Detection and Characterization of Exoplanets Using Transit Photometry
Keywords:
Exoplanets, Transit photometry, Light Curves, TESS, Kepler, Planetary radiiAbstract
Transit photometry has established itself as one of the most powerful and versatile techniques in exoplanet science, driving the discovery of thousands of planets and enabling quantitative studies of their physical properties. Completeness-corrected analyses of Kepler photometry demonstrate that small exoplanets (≈1–4 R⊕) are common around FGKM stars across a wide range of orbital periods. Advances in detection methodology, including transit least-squares searches and machine-learning–based validation frameworks, have significantly improved sensitivity to shallow transits and reduced false-positive contamination. Beyond demographics, transit photometry has become central to atmospheric characterization through transmission spectroscopy with facilities such as the James Webb Space Telescope (JWST).

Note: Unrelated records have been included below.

Calculated properties

- Pd2GeSi (Pmn21), (100) surface, 5.2 Å film: DFT (r2SCAN) N(E) within ~0.2 eV of EF 0.369 states/eV per atom
- corundum-type In2O3 (R-3c), (0001) surface, 7.3 Å film: DFT (LDA) ionization potential 7.36 eV; vs experiment: In2O3 (Ia-3): ionisation energy = 8.15 eV
- argutite (germania): PBE+D3(BJ) (remark: doubtful: it includes the strain energy of another functional's geometry) formation enthalpy -1.72 eV per atom; vs experiment: formation enthalpy = -580.1 kJ/mol, or -2.004 eV/atom (298.15 K)
- trigonal YScInN₃ (P3m1), (11-20) surface, 10.1 Å film: DFT (PBE) nearest-neighbor distance averaged over all atoms 2.182 Å, distance between the top and bottom atomic planes of the slab 8.591 Å, shortest interatomic distance 2.047 Å
- monoclinic Bi₂BrI₅ (Cm): PBE+D3(BJ) average spacing between adjacent layers 6.871 Å
- tetragonal PbS (lead(II) sulfide) (I4/mmm), phosphorus-on-sulfur substitution (PS), under -0.5% of biaxial strain in the (001) plane, 1 in 16: DFT (PBE) a 4.228 Å, c lattice constant 5.998 Å, average bond length at the dopant site (6 nearest neighbors) 2.935 Å, atomic volume change ΔΩ/Ω0 -0.305 %
- rhombohedral B₂NP (R3m), (11-20) surface, 8.6 Å film: DFT (r2SCAN) electron affinity (EA) 4.43 eV
- monoclinic MoWSe₄ (C2/m), sheet, 2 layers: rev-vdW-DF2 ionization potential 5.03 eV
- As₂Se₂S, sheet: HSEsol calculated energy band gap 2.71 eV
- hexagonal BN (boron nitride) (P-6m2), sulfur-on-nitrogen substitution (SN) (site 1 of 2), 1 in 18: rev-vdW-DF2 (remark: doubtful: the cell's symmetry or starting geometry may have kept it from a lower structure) maximum atom-resolved spin moment 0.092 μ_B
- PtS₂ (platinum disulfide), aluminum-on-platinum substitution (AlPt) in a sheet, 14.3% Al: DFT (PBE) workfunction 6.42 eV
- monoclinic Mo₂SSe₃ (P2₁/m), sheet, 2 layers: vdW-DF (remark: doubtful) electron effective mass m* 0.99 mₑ
- 2H-molybdenum ditelluride (P6₃/mmc), sheet, 2 layers: rev-vdW-DF2 calculated energy band gap 0.99 eV; vs experiment: MoTe2 (P63/mmc): optical gap = 1.15 eV (film, 2 layers, 2 K, photoluminescence)
- spinel Y₂MgS₄ (Fd-3m): PET-OMat-S+D3(BJ) (machine-learned potential) polycrystalline longitudinal sound velocity 5.472 km s⁻¹, shear sound speed (polycrystalline) 2.709 km s⁻¹, θD^el 313.6 K
- trigonal AlGaN₂ (P3m1), (11-20) surface, 4.8 Å film: DFT (PBE) ionization potential 5.44 eV
- tetragonal Ti₃CN₂ (I4/mmm), neutral titanium vacancy (VTi) (next to 4 C and 2 N), 30-atom cell: DFT (r2SCAN) average outward displacement of the defect's nearest neighbors 0.053 Å, maximum host-atom displacement 0.100 Å
- orthorhombic Ga₃AsSb₂ (Imm2), (010) surface, 12.9 Å film: PBE+D3(BJ) (remark: doubtful: it includes the strain energy of another functional's geometry) surface energy per unit area 0.67 J/m^2
- C40 tantalum disilicide, (0001) surface, 13.1 Å film: DFT (PBE) (remark: doubtful: it includes the strain energy of another functional's geometry) surface energy per unit area 2.38 J/m^2
- monoclinic GaAlO₃, neutral oxygen vacancy (VO) (next to 1 Al and 3 Ga), 30-atom cell: DFT (PBEsol) calculated largest energy gap near the Fermi level 2.562 eV, calculated energy gap between occupied and unoccupied states 2.562 eV; vs experiment: GaAlO3 (alloy, R-3c): band gap = 6.45 eV (film, XPS energy-loss onset)
- trigonal InAlP₂ (P3m1), (11-20) surface, 6.0 Å film: DFT (LDA) calculated minimum vertical band gap 1.310 eV; vs experiment: Al0.5In0.5P (alloy, F-43m): smallest direct gap = 2.69 eV (film, 5 K)
- MoReS4 (Cm), sheet, 1 layer: WC workfunction 4.54 eV
- rhombohedral SnGeTe₂ (R3m), (11-20) surface, 4.3 Å film: DFT (PBEsol) nearest-neighbor distance averaged over all atoms 2.832 Å, distance between the top and bottom atomic planes of the slab 2.323 Å, shortest interatomic distance 2.761 Å
- monoclinic MnSe (manganese selenide) (C2/m), iodine-on-selenium substitution (ISe), under +2% of biaxial strain in the (11-20) plane, 1 in 18: BLYP (remark: doubtful) total spin moment ms of the cell 0.000 μ_B, maximum atom-resolved spin moment 4.272 μ_B
- C54-titanium disilicide, (010) surface, 6.1 Å film: DFT (LDA) (remark: doubtful: it includes the strain energy of another functional's geometry) surface energy per unit area 2.31 J/m^2
- rhombohedral Sc₃In₂GaN₆ (R3): DFT (PBE) formation enthalpy -0.84 eV per atom
- rhombohedral MgPbO₃ (R3c), copper-on-magnesium substitution (CuMg), 1 in 8: DFT (PBEsol) a 5.408 Å, c lattice constant 14.34 Å, average bond length at the dopant site (6 nearest neighbors) 2.083 Å, atomic volume change ΔΩ/Ω0 -0.108 %
- tetragonal CuSnO₂ (P4mm), sheet, 4 layers: PBE+D3(BJ) nearest-neighbor distance averaged over all atoms 2.030 Å, thickness between the outermost atoms 14.12 Å, average spacing between adjacent layers 4.194 Å
- rhombohedral InGaS₃ (R3c): DFT (PBEsol) B0 87 GPa
- T′-Nd2CuO4 (I4/mmm), (100) surface, 3.9 Å film: MACE-MPA-0 (machine-learned potential) surface energy per unit area 0.94 J/m^2
- monoclinic Ge₃Si₃N₈ (Pm): DFT (PBE) a 7.871 Å, cell length b 3.017 Å, c lattice constant 7.902 Å
- Si5C2Ge3 (I-4m2), (100) surface, 3.6 Å film: rev-vdW-DF2 ionization potential 4.59 eV
- monoclinic In₄Se₃S (Pm), sheet, 2 layers: PBE+D3(BJ) electron effective mass m* 0.17 mₑ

Calculated properties

* CdInAlO4 [R3m]: MACE-MPA-0 (machine-learned potential) elastic tensor component C44 30.21 GPa, Poisson's ratio (Voigt–Reuss–Hill average) 0.366, polycrystalline longitudinal sound velocity 5.796 km/s, polycrystalline transverse sound velocity 2.661 km/s, θD^el 382.8 K
* In3Al2P5 [R3m]: PET-OMat-S (machine-learned potential) elastic tensor component C44 32.28 GPa, Poisson's ratio (Voigt–Reuss–Hill average) 0.270, Vickers hardness predicted by an empirical model 5.486 GPa, polycrystalline longitudinal sound velocity 5.497 km/s, polycrystalline transverse sound velocity 3.086 km/s, θD^el 354.1 K
* Sn2GeSi [R3m]: PBEsol (remark: doubtful) elastic tensor component C44 28.69 GPa, Poisson's ratio (Voigt–Reuss–Hill average) 0.268, Vickers hardness predicted by an empirical model 4.772 GPa, polycrystalline longitudinal sound velocity 4.436 km/s, polycrystalline transverse sound velocity 2.496 km/s, θD^el 273.4 K
* Gd8O8SeS3 [P-3m1]: SevenNet-l3i5 (machine-learned potential) elastic tensor component C44 57.50 GPa, maximum phonon frequency at Γ (simulation cell) 479.0 cm^-1, energy of mixing ΔE_mix (reference states: Gd2O2Se and Gd2O2S, both in space group P-3m1) 3.388 meV per atom, Poisson's ratio (Voigt–Reuss–Hill average) 0.293, polycrystalline longitudinal sound velocity 4.873 km/s, polycrystalline transverse sound velocity 2.638 km/s
* Sc2O3 [R-3c]: PBE elastic tensor component C44 83.55 GPa, Poisson's ratio (Voigt–Reuss–Hill average) 0.297, polycrystalline longitudinal sound velocity 8.571 km/s, polycrystalline transverse sound velocity 4.608 km/s, θD^el 671.2 K [observed: Sc2O3 (Ia-3): Poisson's ratio = 0.288 (polycrystal, 99.8% dense, ultrasonic pulse-echo), longitudinal speed of sound = 8.8 km/s (at room temperature, by ultrasonic pulse-echo, on a polycrystal), transverse speed of sound = 4.801 km/s (polycrystal, 99.8% dense, ultrasonic pulse-echo)]
* ScInGa2O6 [R3]: PBEsol elastic tensor component C44 75.44 GPa, Poisson's ratio (Voigt–Reuss–Hill average) 0.322, polycrystalline longitudinal sound velocity 7.061 km/s, polycrystalline transverse sound velocity 3.615 km/s, θD^el 543.4 K
* HfZrAs2 [P-6m2]: MACE-MPA-0 (machine-learned potential) elastic tensor component C44 111.0 GPa
* SnSi3 [P3m1]: PBEsol elastic tensor component C44 35.41 GPa, Poisson's ratio (Voigt–Reuss–Hill average) 0.264, polycrystalline longitudinal sound velocity 5.950 km/s, polycrystalline transverse sound velocity 3.369 km/s, θD^el 390.9 K
* CoPtAl2 [P4/mmm]: SevenNet-0 (machine-learned potential) elastic tensor component C44 61.25 GPa, Poisson's ratio (Voigt–Reuss–Hill average) 0.401
* corundum (Al2O3): PBEsol+D3(BJ) elastic tensor component C44 153.5 GPa, Poisson's ratio (Voigt–Reuss–Hill average) 0.232, polycrystalline longitudinal sound velocity 10.68 km/s, polycrystalline transverse sound velocity 6.310 km/s, θD^el 1020 K [observed: C44 = 146.7 GPa (trigonal (rhombohedral), single crystal), Poisson's ratio = 0.22 (ceramic, sintered), longitudinal speed of sound = 10.845 km/s (polycrystal, 298 K, sintered, ultrasonic interference), transverse speed of sound = 6.336 km/s (α-Al2O3, 300 K, adiabatic, Hill average of single-crystal constants, ultrasonic pulse), Debye temperature = 1026 K (corundum, 298 K, from elastic constants, from room-temperature elastic data)]
* gray As [R-3m]: LDA elastic tensor component C44 60.51 GPa, Poisson's ratio (Voigt–Reuss–Hill average) 0.207 [observed: C44 = 22.6 GPa (α-As)]
* Mg2HfTiO6 [P4/mmm]: PBEsol elastic tensor component C44 59.28 GPa, maximum phonon frequency at Γ (simulation cell) 910.7 cm^-1, Poisson's ratio (Voigt–Reuss–Hill average) 0.302, polycrystalline longitudinal sound velocity 7.651 km/s, polycrystalline transverse sound velocity 4.074 km/s, θD^el 590.7 K
* HfCoNiSi2 [I-4m2]: PET-OMat-S (machine-learned potential) elastic tensor component C44 96.47 GPa
* Pd2LiBi [P4/mmm]: PBEsol elastic tensor component C44 30.85 GPa
* In2Ga3P5 [R3m]: PET-OMat-S (machine-learned potential) elastic tensor component C44 34.42 GPa
* CoPdNi [I4mm]: MACE-MPA-0 (machine-learned potential) elastic tensor component C44 119.0 GPa, Poisson's ratio (Voigt–Reuss–Hill average) 0.296, polycrystalline longitudinal sound velocity 5.542 km/s, polycrystalline transverse sound velocity 2.982 km/s, θD^el 426.2 K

This paper discusses the methodological foundations of transit photometry, including light-curve extraction, transit detection, modelling, and validation. Key scientific outcomes from major surveys, particularly Kepler and TESS, are highlighted, including planet occurrence rates, multi-planet system architectures, and the discovery of the planetary “radius valley,” which provides evidence for atmospheric mass-loss processes in small planets. The role of transit timing variations and joint analyses with radial-velocity data in constraining planetary masses and bulk compositions is also examined. Current limitations, notably stellar activity and observational biases, are critically assessed. Transit photometry will remain central to exoplanet discovery and atmospheric studies in the era of next-generation observatories.